I arrived at my wife’s house. She gasped and asked, “What happened to you? Did someone hit you with a tomahawk?” I told her I had been attacked by my own sweater. She laughed as she cleaned the wound. She offered to put a few band-aids on my forehead but I couldn’t bear the humiliation. At dinner, walking around afterward, and at the concert, strangers speculated about what might have happened to me as I fanned my forehead with anything I could find. 

By this time, hundreds of angels had gathered around God and Jesus to watch the show, laughing uproariously. Probably feeling a little guilty, too, because they’re supposed to prevent stuff like this, but a little guilt always makes things we’re not supposed to do a little more enjoyable, like when we got a day off school for a holiday as a kid versus when we stayed home from school pretending we were sick. It was always more fun when we knew we were doing something we weren’t supposed to do, right? Angels are no different. Don’t let their name fool you. 

It’s also no coincidence that God and the person who comes up with ideas for TV shows are both called the “creator”. I imagine God received a little resistance from Jesus on this one since an injury was actually required for this episode, but his response was probably, “Don’t worry, Son. I’ll heal him, too. It’s worth it. This is gonna be hilarious.” Jesus argued to heal me faster than usual, but not so fast that I get suspicious that He orchestrated the whole thing. But they underestimated the intelligence They gave me. I’m onto Them. I’m not this dumb. I can’t be. It has to be Them, and their show. But I don’t mind contributing to the laughter in heaven. It’s kind of an honor, actually. I just wish they would warn me, but I guess tipping me off would ruin the show. God writes in mysterious ways. 

Messin’ with Mark – A Divine Comedy, Episode 1 – “The Wad of Bubble Gum”

computer-God

I obtained more evidence the other day that I’m God’s little cartoon character, or the star of a heaven-based sitcom. Comic relief in heaven. It’s the only explanation.

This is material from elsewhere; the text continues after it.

Relaxed structures: Fm-3m HoTe(100) on Pnma Mg2SiO4(100)

6 cells of HoTe(100) on 4 of Mg2SiO4(100), with [001] along [010]; the film is strained by +3.8% and −2.4% in the plane and +0.2% along its normal. The learned potential PET-MAD placed the film on the substrate, for up to three pairs of terminations. DFT then relaxed up to 6 Å on each side of the interface, with the rest of the substrate held and the rest of the film rigid, and the same atoms of each slab alone.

Before the incident, Jesus noticed a large group of angels gathered around God, looking down at something or someone on the earth. Curious to see what the commotion was about, He strolled over, looked over God’s shoulder and said, “Whatcha looking at, Dad?”
God replied, “Watch what I’m gonna do to Mark today. This is gonna be hilarious.”
Jesus shook his head and said, “Him again? C’mon, Pop. Why are you always picking on that guy? I mean, you created him. You’re supposed to be compassionate ‘n stuff.”
“I know but I can’t help it,” God replied. “I mean, look at him!”
Jesus looked down again and said, “Yeah, I can kinda see what you mean. Look at his face.”
They both laughed before Jesus checked Himself again.
“No, Dad. Really. This is wrong. We’re supposed to watch out for people like him.”
God stopped laughing and thought about it for a few seconds, then they looked at each other and said, in unison, “Naaaaaaaa!” 

gum

Case in point –
I had just dropped my daughter off at school. I was walking back home when I saw a giant, pink blob of chewing gum right in the middle of the sidewalk. I didn’t want some kid to step on it so I tried to kick it into a tree planter about ten feet away, but I kicked it too hard and it flew right past the planter and landed on the windshield of an occupied car. The lady behind the wheel had to look around it to see where it came from. Of course, when she saw me standing there with a mortified expression, she said, “Whyyyyyyyyy?”

What could I say? She got out of the car. I went over and tried to explain. Fortunately, being a mom, she had a bag of baby wipes in her car which I used to extract the pink blob from her windshield. As I was doing so, I apologized that God had included her in His daily sitcom starring me.
“You may not know me here,” I said, “but I’m big in heaven.”
She already thought I was crazy for kicking bubble gum onto her windshield, but that cinched it. She left me standing on the sidewalk with a bubble gum filled baby wipe.

Meanwhile, in heaven, Jesus said, “Forget what I said, Dad. That is some top-drawer comedy. What’s the name of the show?”
“I call it Messin’ with Mark,” God replied.
“Perfect!” Jesus said, “Call Me when the next episode is starting.”